- _Assignment_:
Transcribe word for word the lines below from the line with "Ge 5.244 2.942 19.424" through the line with "Co 2.219 0.974 8.424", ends included.

+++ Material for this exercise +++

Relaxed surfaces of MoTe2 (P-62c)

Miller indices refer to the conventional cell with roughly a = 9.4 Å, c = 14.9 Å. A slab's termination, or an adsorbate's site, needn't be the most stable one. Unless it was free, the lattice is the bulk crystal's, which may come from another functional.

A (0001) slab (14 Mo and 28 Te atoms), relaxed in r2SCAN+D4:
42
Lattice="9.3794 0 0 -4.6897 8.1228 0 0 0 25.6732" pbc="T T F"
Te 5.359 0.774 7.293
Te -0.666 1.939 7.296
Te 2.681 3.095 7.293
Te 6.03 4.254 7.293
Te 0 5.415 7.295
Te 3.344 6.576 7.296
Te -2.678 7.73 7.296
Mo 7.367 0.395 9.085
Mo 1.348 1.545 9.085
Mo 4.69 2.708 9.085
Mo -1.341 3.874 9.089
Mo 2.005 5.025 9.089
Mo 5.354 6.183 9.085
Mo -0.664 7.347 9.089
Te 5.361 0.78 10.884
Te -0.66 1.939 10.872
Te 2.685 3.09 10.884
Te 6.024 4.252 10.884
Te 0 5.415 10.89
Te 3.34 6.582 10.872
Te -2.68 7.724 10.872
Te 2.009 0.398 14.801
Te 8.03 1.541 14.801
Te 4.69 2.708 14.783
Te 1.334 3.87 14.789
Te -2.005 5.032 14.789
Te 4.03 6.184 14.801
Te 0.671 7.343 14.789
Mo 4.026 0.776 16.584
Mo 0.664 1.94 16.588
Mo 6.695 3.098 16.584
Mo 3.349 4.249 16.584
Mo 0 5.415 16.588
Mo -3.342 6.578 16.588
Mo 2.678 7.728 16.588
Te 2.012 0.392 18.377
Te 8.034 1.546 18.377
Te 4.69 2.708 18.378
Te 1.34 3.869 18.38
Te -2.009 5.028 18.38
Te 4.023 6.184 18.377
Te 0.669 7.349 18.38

+++
+++ Material for this exercise +++

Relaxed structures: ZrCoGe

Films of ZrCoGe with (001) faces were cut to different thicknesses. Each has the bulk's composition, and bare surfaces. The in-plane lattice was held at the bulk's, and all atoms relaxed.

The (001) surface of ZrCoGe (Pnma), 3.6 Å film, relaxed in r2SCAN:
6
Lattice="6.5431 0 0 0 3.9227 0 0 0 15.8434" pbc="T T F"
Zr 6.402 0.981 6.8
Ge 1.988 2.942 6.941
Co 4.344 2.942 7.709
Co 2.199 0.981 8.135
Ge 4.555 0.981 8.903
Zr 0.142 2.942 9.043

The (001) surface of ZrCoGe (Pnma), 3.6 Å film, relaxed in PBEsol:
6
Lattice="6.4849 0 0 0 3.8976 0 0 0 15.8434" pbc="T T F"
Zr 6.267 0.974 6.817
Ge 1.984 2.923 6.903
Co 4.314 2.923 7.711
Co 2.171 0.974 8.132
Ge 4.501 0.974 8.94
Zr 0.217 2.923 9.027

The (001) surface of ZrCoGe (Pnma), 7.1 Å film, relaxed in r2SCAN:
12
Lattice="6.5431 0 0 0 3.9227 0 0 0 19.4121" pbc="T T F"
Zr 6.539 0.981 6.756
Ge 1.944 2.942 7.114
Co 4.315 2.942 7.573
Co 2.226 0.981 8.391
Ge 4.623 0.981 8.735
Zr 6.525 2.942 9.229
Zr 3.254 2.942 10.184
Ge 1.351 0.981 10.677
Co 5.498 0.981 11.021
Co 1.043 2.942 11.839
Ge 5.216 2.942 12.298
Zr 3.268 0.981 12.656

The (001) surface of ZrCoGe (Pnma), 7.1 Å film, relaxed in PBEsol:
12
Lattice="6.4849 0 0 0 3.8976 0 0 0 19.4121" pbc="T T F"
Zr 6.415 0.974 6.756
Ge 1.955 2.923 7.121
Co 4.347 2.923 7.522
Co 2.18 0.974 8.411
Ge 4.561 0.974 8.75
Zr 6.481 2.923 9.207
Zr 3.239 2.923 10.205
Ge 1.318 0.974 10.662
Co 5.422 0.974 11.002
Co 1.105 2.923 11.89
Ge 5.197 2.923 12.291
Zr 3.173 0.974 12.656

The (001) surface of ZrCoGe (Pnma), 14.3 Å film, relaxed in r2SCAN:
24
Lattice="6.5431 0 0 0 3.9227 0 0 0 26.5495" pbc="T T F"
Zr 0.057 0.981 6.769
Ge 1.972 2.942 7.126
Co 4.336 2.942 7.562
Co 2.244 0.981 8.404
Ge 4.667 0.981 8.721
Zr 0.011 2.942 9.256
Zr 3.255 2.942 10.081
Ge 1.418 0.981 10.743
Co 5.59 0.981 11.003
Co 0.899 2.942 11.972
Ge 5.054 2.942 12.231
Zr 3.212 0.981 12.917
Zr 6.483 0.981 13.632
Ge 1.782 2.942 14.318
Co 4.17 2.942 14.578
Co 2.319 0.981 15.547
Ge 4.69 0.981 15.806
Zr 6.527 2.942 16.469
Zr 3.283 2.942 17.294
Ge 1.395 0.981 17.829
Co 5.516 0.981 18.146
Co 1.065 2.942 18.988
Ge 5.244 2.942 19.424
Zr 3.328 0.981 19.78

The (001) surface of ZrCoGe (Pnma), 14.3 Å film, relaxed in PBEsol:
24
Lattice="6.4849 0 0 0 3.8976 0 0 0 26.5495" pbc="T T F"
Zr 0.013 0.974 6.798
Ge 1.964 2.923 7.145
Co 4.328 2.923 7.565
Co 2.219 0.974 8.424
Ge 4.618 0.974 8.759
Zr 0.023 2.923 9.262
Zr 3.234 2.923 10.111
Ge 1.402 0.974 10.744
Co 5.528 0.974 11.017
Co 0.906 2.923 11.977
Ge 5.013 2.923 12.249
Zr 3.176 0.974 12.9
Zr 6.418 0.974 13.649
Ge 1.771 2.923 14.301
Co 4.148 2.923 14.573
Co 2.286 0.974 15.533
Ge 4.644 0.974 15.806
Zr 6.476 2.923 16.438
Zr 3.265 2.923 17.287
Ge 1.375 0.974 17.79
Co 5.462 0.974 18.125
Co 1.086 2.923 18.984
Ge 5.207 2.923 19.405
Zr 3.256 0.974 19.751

+++

- _Answer for this exercise_:
Ge 5.244 2.942 19.424
Zr 3.328 0.981 19.78

The (001) surface of ZrCoGe (Pnma), 14.3 Å film, relaxed in PBEsol:
24
Lattice="6.4849 0 0 0 3.8976 0 0 0 26.5495" pbc="T T F"
Zr 0.013 0.974 6.798
Ge 1.964 2.923 7.145
Co 4.328 2.923 7.565
Co 2.219 0.974 8.424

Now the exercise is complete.